Cryptocurrency exchange OKX’s European subsidiary, Okcoin Europe Ltd, has been fined $1.2 million (approximately €1.05 million) by Malta’s Financial Intelligence Analysis Unit (FIAU), which uncovered significant deficiencies in the company’s risk assessment procedures.
The FIAU initially launched a compliance review of OKX in 2023. According to its newly released findings, OKX’s anti-money laundering (AML) risk assessments and transaction monitoring frameworks were deemed inadequate for evaluating threats associated with money laundering and terrorist financing. Alarmingly, the investigation revealed that nearly 50% of the platform’s user accounts lacked proper risk assessments—accounts that accounted for approximately 80% of trading volume, with transactions exceeding $80 million, all of which went insufficiently scrutinized.
Following the audit, OKX took steps to bolster its compliance measures in response to the regulator’s concerns. However, the FIAU determined that violations had indeed occurred and that remedial action did not exempt the company from liability. As a result, the agency imposed a fine of €1.05 million, though OKX retains the right to appeal the decision.

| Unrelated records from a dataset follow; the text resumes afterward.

Calculated properties

Calculations on tetragonal CsGeBrI2 in P4/mmm, No. 123 with HSE06@PBE yield a theoretical band gap of 0.85 eV.

Calculations on trigonal MgGeN2 in P3m1, No. 156 (+1% (0001) biaxial strain) with GW (G0W0@PBE) yield a theoretical band gap of 1.12 eV. Experiment gives MgGeN2 (Pna21) a band gap of 4.28 eV (film, optical transmittance).

With GGA-PBE, we obtain for SrAl2HfO6 in Imm2 (-4.5% uniaxial strain along [100]) a theoretical band gap of 4.11 eV.

With DFT-LDA, we obtain for trigonal Ge2As2Te5 in P-3m1, No. 164 (P-3m1-type order, 0% pairs of dissimilar atoms) a theoretical band gap of 0.00 eV.

With HSEsol, we obtain for InGa2P3 in P3m1 a theoretical band gap of 1.83 eV.

Calculations on cubic GeC in Fm-3m, No. 225 (in the SiC lattice) with DFT-LDA yield a theoretical band gap of 0.00 eV.

Calculations on Sr2BiNbO6 in P4/mmm with GGA-PBEsol yield a theoretical band gap of 0.00 eV.

Calculations on Cs2TaNbO6 in Fm-3m with GGA-PBEsol yield a theoretical band gap of 1.52 eV.

Calculations on a 2D sheet of BN with PBE0@PBE yield a theoretical band gap of 6.34 eV.

With GGA-PBE, we obtain for a 2D sheet of NbMoSe4 (ε_biax = +0.75% in plane) a theoretical band gap of 0.00 eV.

With HSE06@PBE, we obtain for tetragonal K2Na2OBr2 in I4/mmm, No. 139 a theoretical band gap of 2.70 eV.

Calculations on tetragonal SnSi3 in P-4m2, No. 115 (+2% (110) biaxial strain) with GW (G0W0@PBE) yield a theoretical band gap of 0.41 eV.

Calculations on monoclinic HfTiO4 in Pc, No. 7 (uniaxial strain ∥ [001]: +1.5%) with rev-vdW-DF2 yield a theoretical band gap of 3.13 eV. Experiment gives HfTiO4 (orthorhombic, Pbcn) an optical gap of 3.42 eV (film, annealed, indirect allowed transition, XPS Hf:Ti 0.38:0.62, optical absorption).

Calculations on hexagonal InGaSe3 in P6_3/mmc, No. 194 with WC yield a theoretical band gap of 0.00 eV.

Calculations on rhombohedral InS in R3m, No. 160 (in the InSe lattice) with r²SCAN+rVV10 yield a theoretical band gap of 0.84 eV. In experiments on unstrained InS (Pnnm), the band gap is 1.9 eV (single crystal, 300 K, optical measurements).

Calculations on a sheet of Mo2S3Se (+0.75% uniaxial strain along a shortest lattice vector) with GFN1-xTB (tight binding) yield a theoretical band gap of 1.21 eV.

With DFT-LDA, we obtain for orthorhombic Li2GeO3 in Cmc2_1, No. 36 a theoretical band gap of 3.66 eV. Experimentally, it has an optical gap of 6.0 eV.

With GGA-PBEsol, we obtain for cubic Cs2PbGeI6 in Fm-3m, No. 225 (+1% (001) biaxial strain) a theoretical band gap of 0.78 eV.

With DFT-LDA, we obtain for tetragonal PtMnSb in I-4m2, No. 119 (remark: not the ground state) a theoretical band gap of 0.00 eV.

With DFT-LDA, we obtain for trigonal TaWC in P3m1, No. 156 a theoretical band gap of 0.00 eV.

With GGA-PBE, we obtain for Pb3ZnSe4 in R-3m a theoretical band gap of 0.21 eV.

Calculations on monoclinic W3MoTe8 in Pm, No. 6 with HSEsol yield a theoretical band gap of 0.00 eV.

Calculations on orthorhombic SnGeO2 in Cmc2_1, No. 36 (under 1 GPa) with HSE06 hybrid DFT yield a theoretical band gap of 2.12 eV.

With HSE06@PBE, we obtain for orthorhombic InAl3Sb4 in Amm2, No. 38 (uniaxial strain ∥ [001]: +1%) a theoretical band gap of 1.30 eV.

Calculations on monoclinic Zn2As2O7 in C2/m, No. 12 with HSE06@PBE yield a theoretical band gap of 3.68 eV.

Calculations on fluorite CdF2 (in the CaF2 lattice) with HSE06@PBE yield a theoretical band gap of 5.05 eV. As measured, unstrained CdF2 (cubic fluorite, Fm-3m) has a band gap of 8.0 eV.

With HSE06 hybrid DFT, we obtain for tetragonal Sr2TiSnO6 in P4/mmm, No. 123 a theoretical band gap of 4.48 eV.

With r²SCAN+rVV10, we obtain for orthorhombic Nb4ZrN5 in Immm, No. 71 (in the Hf4ZrN5 lattice) a theoretical band gap of 0.00 eV.

Calculations on triclinic MgCd2HgS4 in P1, No. 1 (P1-type order, 56% pairs of dissimilar atoms) with HSE06@PBE yield a theoretical band gap of 2.10 eV.

Calculations on monoclinic La4LiGaO8 in C2/m, No. 12 with GGA-PBEsol yield a theoretical band gap of 2.64 eV.

With PBE0, we obtain for phenacite-type Ge3N4 (starting from the P63/m structure) a theoretical band gap of 3.98 eV.

With HSE06 hybrid DFT, we obtain for BaCaZr2O6 in Amm2 a theoretical band gap of 4.96 eV.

Computed values

Task: estimate the DFT (PBE) result for the (100) orthorhombic magnesium silicon nitride surface (5.3 Å slab).
Answer: surface energy σ 1.7 J/m²

Task: estimate the DFT (PBEsol) result for Sc2YInO6 (R3) (remark: doubtful: it includes the strain energy of another functional's geometry).
Answer: alloy formation enthalpy from the R3c parent compounds ScInO<sub>3</sub> and ScYO<sub>3</sub> 10.22 meV/atom

Q: What does r2SCAN meta-GGA give for Cl<sub>S</sub> (site 2 of 2) in Zn<sub>2</sub>SSe (R3m) (sublattice concentration 1/8)?
A: The energy of substitution is 1.8 eV.

Task: estimate the DFT (PBEsol) result for MgSiAsP (I2<sub>1</sub>2<sub>1</sub>2<sub>1</sub>).
Answer: bulk modulus B<sub>0</sub> 68 GPa

Task: estimate the r2SCAN meta-GGA result for the (110) surface of HgTe (F-43m) (11.5 Å film).
Answer: surface energy σ 0.2 J/m²

Q: What does DFT (PBEsol) give for Fe<sub>2</sub>CoAg (Pmmm)?
A: The magnetic moment per atom is 1.8 Bohr magnetons per atom.

Task: estimate the DFT (PBEsol) result for Ti substituting for La in LaCuOSe (P4/nmm) (1 in 8).
Answer: energy of substitution 2.7 eV

Task: estimate the r2SCAN meta-GGA result for As<sub>Si</sub> (site 1 of 4) in W<sub>3</sub>MoSi<sub>8</sub> (P2/m) (with 12.5% arsenic).
Answer: unit-cell parameter a 4.551 Å, lattice parameter b 4.567 Å, unit-cell parameter c 7.912 Å, ⟨d<sub>NN</sub>⟩ (dopant site, 10-fold coordination) 2.658 Å and change in average atomic volume 2.117 %

Task: estimate the BLYP result for GaAl<sub>2</sub>N<sub>3</sub> (Imm2).
Answer: calculated band-gap energy 3.4 eV
As measured, GaAl2N3 (alloy, P63mc) has a band gap of 4.87 eV (film, optical transmittance and reflectance).

Q: What does DFT (PBEsol) give for Nb<sub>Ta</sub> in a sheet of tantalum disulfide (TaS<sub>2</sub>) (with 14.3% niobium)?
A: The work function is 5.2 eV.

Q: What does EAM (force field) give for the (111) L12 Zr<sub>3</sub>Al surface (7.6 Å slab)?
A: The surface energy σ is 1.2 J/m².

Task: estimate the revPBE result for the (001) facet of austenite (iron) (3.5 Å slab) (remark: not the ground state).
Answer: Fermi-level density of states 0.829 states/eV per atom, spin polarisation in the vicinity of the Fermi level -44.79 % and largest local spin magnetic moment μ<sub>spin</sub> 2.785 Bohr magnetons

Q: What does DFT-LDA give for a neutral Cu interstitial defect (Cu_i) in WVS4 (P-6m2) (24 atoms per supercell) (remark: doubtful)?
A: The mean density of states in a window of roughly ±0.4 eV centred on E<sub>F</sub> is 0.311 states/eV per atom.

Q: What does DFT-LDA give for the (100) IrSbS surface (Pmn2<sub>1</sub>) (9.6 Å slab)?
A: The work function is 5.3 eV.

Q: What does DFT (PBE) give for the (001) surface of rock-salt PbS (Fm-3m) (8.8 Å film)?
A: The electron affinity (EA) is 3.2 eV.
Measurements on PbS (Fm-3m) find an electron affinity of 4.6 eV (300 K).

Task: estimate the PBE0@PBE result for the (100) Cs<sub>3</sub>BrI<sub>2</sub> surface (Cmmm) (6.3 Å slab).
Answer: ionization energy 5.9 eV

Q: What does RPBE give for the (11-20) HfGa surface (P-6m2) (6.2 Å slab) (remark: doubtful: it includes the strain energy of another functional's geometry)?
A: The surface energy σ is 1.2 J/m².

Task: estimate the DFT-LDA result for the (11-20) Cu<sub>3</sub>Zn surface (R-3m) (5.1 Å slab).
Answer: surface energy σ 1.8 J/m²

Q: What does DFT (PBE) give for In5Al2P6As (Imm2)?
A: The VRH shear modulus G is 33.99 GPa and the modulus of elasticity (Hill average) is 86.58 GPa.

Task: estimate the r2SCAN meta-GGA result for B<sub>C</sub> (next to 6 Ta) in HfTa<sub>3</sub>C<sub>4</sub> (Pm-3m) (sublattice concentration 1/16) (remark: doubtful).
Answer: mean density of states in a window of roughly ±0.4 eV centred on E<sub>F</sub> 0.283 states/eV per atom

Q: What does r2SCAN+rVV10 give for Ru substituting for Ta in K2TaNbO6 (Fm-3m) (1 in 4)?
A: The net spin magnetisation per cell is 3 Bohr magnetons and the largest local spin magnetic moment μ<sub>spin</sub> is 1.909 Bohr magnetons.

Q: What does optB88-vdW give for La<sub>6</sub>In<sub>8</sub>GaGe (I4/m)?
A: The mean atomic volume is 29 Å3/atom.

Q: What does r2SCAN meta-GGA give for a neutral Hf-on-Sn antisite (site 2 of 2) in HfSnO4 (Cm) (36-atom cell, from the pure elements) (remark: doubtful: it includes the strain energy of another functional's geometry)?
A: The ΔE<sub>f</sub> is -6.0 eV.

Task: estimate the PET-OMat-S (machine-learned potential) result for Mo<sub>Nb</sub> in TaNbC<sub>2</sub> (P-3m1) (sublattice concentration 1/8).
Answer: energy of substitution 0.8 eV

Q: What does EAM (force field) give for CoCuAl<sub>3</sub> (P3m1)?
A: The bulk modulus B<sub>0</sub> is 90 GPa.

Q: What does DFT (PBEsol) give for Bi<sub>Ge</sub> in phenacite-type germanium nitride (sublattice concentration 1/12) (remark: doubtful)?
A: The energy of substitution is 4.6 eV.

Q: What does DFT (PBE) give for the (100) CoNiSi<sub>4</sub> surface (C2/m) (6.2 Å slab)?
A: The work function is 5.0 eV.

Q: What does DFT-LDA give for Sr<sub>Ba</sub> in hexagonal barium cobaltite (with 25% strontium) (remark: doubtful: the cells may differ in a second way, such as a distortion that only some of them made, so their differences needn't come from the stated change)?
A: The mean density of states in a window of roughly ±0.4 eV centred on E<sub>F</sub> is 0.450 states/eV per atom.

Q: What does r2SCAN meta-GGA give for the (10-10) wurtzite aluminum phosphide surface (P6<sub>3</sub>mc) (6.7 Å slab)?
A: The surface energy σ is 0.9 J/m².

Q: What does DFT (PBEsol) give for YSc4Al2InN8 (Pm)?
A: The mean atomic volume is 11 Å3/atom.

Q: What does rev-vdW-DF2 give for a free-standing 2D crystal of GST124 (GeSb<sub>2</sub>Te<sub>4</sub>) (R3m) (number of layers: 1) (remark: doubtful)?
A: The electron affinity (EA) is 4.4 eV.

Q: What does DFT (PBEsol) give for the (100) surface of B3NP2 (Imm2) (6.0 Å film)?
A: The electron affinity (EA) is 4.7 eV.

1. amorphous SiO2 of ordinary density, built by bond switching, reaction Si-O + HF → Si-F + H-O of one molecule with one Si-O bond, at one 1.63 Å bond picked as typical, with the attacked Si bonded to 4 O, and the leaving O to 2 Si at an angle of 130° to the bond: rev-vdW-DF2 on r2SCAN+rVV10 geometries (remark: barely checked against measurements; the glass is a bond-switching model; probably about 0.2 eV too low, to judge by coupled cluster on molecules) transition-state energy relative to the gas-phase molecule and pristine glass 1.02 eV, activation barrier ΔE‡ referenced to the molecule's most stable precursor state at the bond 1.41 eV
2. clean Ru(0001), reaction [C2H3O2]* + HfI4 → I* + [C2H3O2]HfI3* at a full inhibitor layer of acetic acid (bound by AcOH → C2H3O2* + ½ H2; 7.6 per nm²), 1.57 nm² cell: r2SCAN+rVV10 (remark: not checked against measurements) ETS − E(separated reactants) 1.25 eV, surface reaction barrier starting from the adsorbed state 1.73 eV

Calculated properties

At the r2SCAN+rVV10 level, the (011) surface of K2P2S6 [Immm] shows a surface formation energy of 0.19 J/m2.
According to r2SCAN, the (102) surface of chalcopyrite BeGeN$_2$ has a surface formation energy of 2.44 J/m2.
At the r2SCAN+U level, the (01-12) surface of Ag$_4$Mn$_3$O$_8$ [R32, no. 155] shows a surface formation energy of 1.58 J/m2.
At the r2SCAN+rVV10 level, the (10-17) surface of BiSb3Se6 [R3m] shows a surface formation energy of 0.39 J/m2.
At the r2SCAN level, the (100) surface of NaMg$_4$Sn$_2$ [P4$_2$/mnm, no. 136] (remark: perhaps lowered by a distortion) shows a surface formation energy of 0.54 J/m2.
According to r2SCAN+rVV10, the (001) surface of Cu$_2$SiTe$_3$ [Cc, no. 9] (remark: may be polar) has a surface formation energy of 0.52 J/m2.
At the r2SCAN level, the (110) surface of Sr4SnN4 [C2/c] shows a surface formation energy of 0.86 J/m2.
At the r2SCAN level, the (100) surface of ZrGe4O10 [P-1] shows a surface formation energy of 1.17 J/m2.
At the r2SCAN level, the (010) surface of AgAsSe [Pnma, no. 62] shows a surface formation energy of 0.33 J/m2.
According to r2SCAN, the (001) surface of KAuSn [C2/m, no. 12] has a surface formation energy of 0.20 J/m2.
At the r2SCAN+rVV10 level, the (0001) surface of Pt$_2$In$_3$ [P-3m1, no. 164] shows a surface formation energy of 1.26 J/m2.
At the r2SCAN level, the (11-23) surface of La$_3$YO$_6$ [R-3, no. 148] shows a surface formation energy of 1.03 J/m2.
According to r2SCAN, the (111) surface of TiW$_3$N$_4$ [Pm-3m, no. 221] (remark: perhaps lowered by a distortion) has a surface formation energy of 0.37 J/m2.
According to r2SCAN+rVV10, the (210) surface of In2SbTe [P4/mmm] has a surface formation energy of 0.53 J/m2.
At the r2SCAN level, the (010) surface of Cs$_2$CrO$_4$ [Pnma, no. 62] (spin polarization neglected) shows a surface formation energy of 0.25 J/m2.
According to r2SCAN, the (051) surface of K$_4$NaTa$_5$O$_{15}$ [Pmm2, no. 25] (remark: may be polar) has a surface formation energy of 1.38 J/m2.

DFT results

VIr/O-terminated diamond (110) interface; r2SCAN with HSE06 band edges (remark: this method failed its lab check); Φ<sub>Bn</sub>: 3.16 eV; Φ<sub>Bp</sub>: 2.14 eV
orthorhombic PdSi (011)/orthorhombic BaSiO<sub>3</sub> (001) Schottky contact; r2SCAN+rVV10 with HSE06 band edges (remark: this method failed a lab check: a barrier's change between two metals on one substrate); Φ<sub>Bn</sub>: 1.61 eV; Φ<sub>Bp</sub>: 4.84 eV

Ge2TeSe, sheet
functional: HSE06@PBE
theoretical Eg: 1.37 eV

In2Ga3PAs4 in I-4m2, (1 0 0) surface, d_slab = 8.2 Å
functional: TPSS
theoretical Eg: 1.03 eV

rhodium silicide, (010)-oriented film, ~9 Å thick
functional: r2SCAN meta-GGA
theoretical Eg: 0.00 eV

low cristobalite (silica)
functional: PBE0@PBE
theoretical Eg: 8.29 eV
lab value: SiO2 (quartz, P3121): band gap = 9.0 eV (approximate)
First-principles data

Crystal  Symmetry  Case  Functional  Remark  Result
atomic Br adsorbed on Ru(0001), with a quarter layer of O in hcp hollows (2×2)  -  coverage 0.99 per nm²  r2SCAN+rVV10  not checked against measurements  adsorption energy (negative if bound) -3.33 eV; adsorption energy with respect to 1/2 Br₂(g) -2.16 eV
gas-phase dissociative ionization e⁻ + ZnH(OEt) → Zn(OEt)⁺ + H + 2 e⁻  -  -  PBE0-D3(BJ)//ωB97X-D3(BJ)  not checked against measurements  thermodynamic threshold energy at 0 K 11.46 eV
amorphous In-Ga-Zn-O (In:Ga:Zn = 5:1:6)  -  Zn atom (bonded to 4 O at 1.86 to 2.19 Å), non-defective cell, melt-quench realization 1  HSE06 on r2SCAN geometries  such values missed their lab check; a learned potential made the glass  C_Q (e²qQ/h) of ⁶⁷Zn 37.3 MHz
gas-phase reaction ZnI2 + H2S → ZnI(SH) + HI  -  -  ωB97M(2)//PBE0-D3(BJ)  not checked against measurements; the barrier from the reactants' complex may be much higher  one-step activation enthalpy at 298 K relative to the separated reactants 61.3 kJ mol⁻¹
pristine Cu(111)  -  reaction [C4H9S]* + AlMe3 → Me* + [C4H9S]AlMe2 (AlMe3 = trimethylaluminium) at a full inhibitor layer of butanethiol (bound by BuSH → C4H9S* + ½ H2; 6.1 per nm²), less one molecule per cell,, 1.48 nm² surface unit cell, gas-phase pressure of 10 Pa  transition-state theory on optB88-vdW//r2SCAN+rVV10  not checked against measurements; with estimated vibrations  log10 of the net rate per site in s⁻¹ at 150 °C, for this reaction in the absence of competing ones -9.1; log10 of the net rate per site in s⁻¹ at 250 °C, for this reaction in the absence of competing ones -7.4; log10 of the net rate per site in s⁻¹ at 350 °C, for this reaction in the absence of competing ones -6.2
(110)-oriented AuAl₂ (calcium fluoride structure) with adsorbed fluorine at one atom per surface cell  -  in-plane cell area 153 Å²  r2SCAN  not checked against measurements; the bare face reconstructs in this cell  share of surface-reflected electrons that conserve k∥ 0.81; share of reflected electrons that change band 0.22
Rh2Si  Pnma  off-center O on Rh's site, the 4c Rh site whose nearest neighbor is Si at 2.39 Å  PBEsol  not checked against measurements  defect formation energy relative to the lowest-energy O site at the Rh-rich limit where a native defect becomes spontaneous 0.95 eV; defect formation energy relative to the lowest-energy O site at the Si-rich limit where a native defect becomes spontaneous 0.00 eV; relative formation energy of O (most stable site = 0) at chemical potentials midway between the two limits 0.00 eV
interstitial H near the interface of SiO2 on Si(001) (model 2)  -  0.4 Å into the Si from interface 2, bonded to 2 Si at charge +1, bonded to 1 Si at charge -1  HSE06  one site in one model  net spin moment, q = -1 0.00 μ_B; nearest-neighbour distance of the H atom (H–Si), q = -1 1.495 Å; IAO atomic charge of H for the defect in charge state -1 -0.14 e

Calculated properties

An N atom (in a molecule with no bond to the surface; bonded to 2 C and Si; accepting an H bond from O; one of 2 alike) of intact adsorbed SiH(NMe2)3 on OH-terminated amorphous SiO2 (4.1 OH nm⁻²) (coverage 0.69 per nm²) was studied in r²SCAN on r²SCAN+rVV10 geometries (remark: one small patch, and a learned potential made the glass; the surface is metastable, as it has a lower form), where its ground-state QTAIM charge of N equals -1.55 e, its Bader charge on N in the core-hole state, including the charge of the hole equals -1.34 e, its extra electrons in the adsorbate's Bader volumes with the core hole relative to the ground state (overestimate of charge transfer) equals 0.10 and its highest minus lowest initial-state N 1s core-level shift (CLS) among like atoms equals 0.25 eV.

The C_N-Ti_Si associate in beta-Si3N4 (charge -1, on the N site with 3 Si at 1.73 to 1.74 Å) was studied in r2SCAN, where its N Bader charge averaged over 2 atoms located 3.6 Å from the center of the defect equals -2.31 e and its N Bader charge (one atom, 3.9 Å from the defect center) equals -2.32 e.

Within r²SCAN on r²SCAN+rVV10 geometries, an N atom (in C3H9AlNO; bonded to 2 H and Al; accepting an H bond from N, donating an H bond to N) of the adsorbed product of the step N-AlMe(OiPr)* + NH3 → N-Al(NH2)(OiPr)* + CH4 (earlier: AlMe2(OiPr) monomer binds at N-H and loses Me as CH4) on AlN(10-10), with one NH2 on each top Al and one H on each top N (coverage 1.08 per nm²) (remark: the product may have lower forms) is found to have a ground-state QTAIM charge of N of -1.63 e, a Bader charge on N in the core-hole state, including the charge of the hole of -1.41 e and an extra electrons in the adsorbate's Bader volumes with the core hole relative to the ground state (overestimate of charge transfer) of 0.19.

The FIAU highlighted a particularly striking example: one user account exhibited minimal activity in previous years but received deposits totaling $1.8 million within a span of fewer than four months—far exceeding the declared expectations. Despite the clear red flags, OKX failed to investigate the transactions promptly and only froze the account after being unable to obtain supporting documentation in 2022.
In response to these findings, OKX has since implemented improvements to its compliance framework, including proactive steps to enhance its risk controls. As Malta is an EU member state, it remains to be seen whether European Union authorities will initiate further investigations into OKX’s regulatory shortcomings.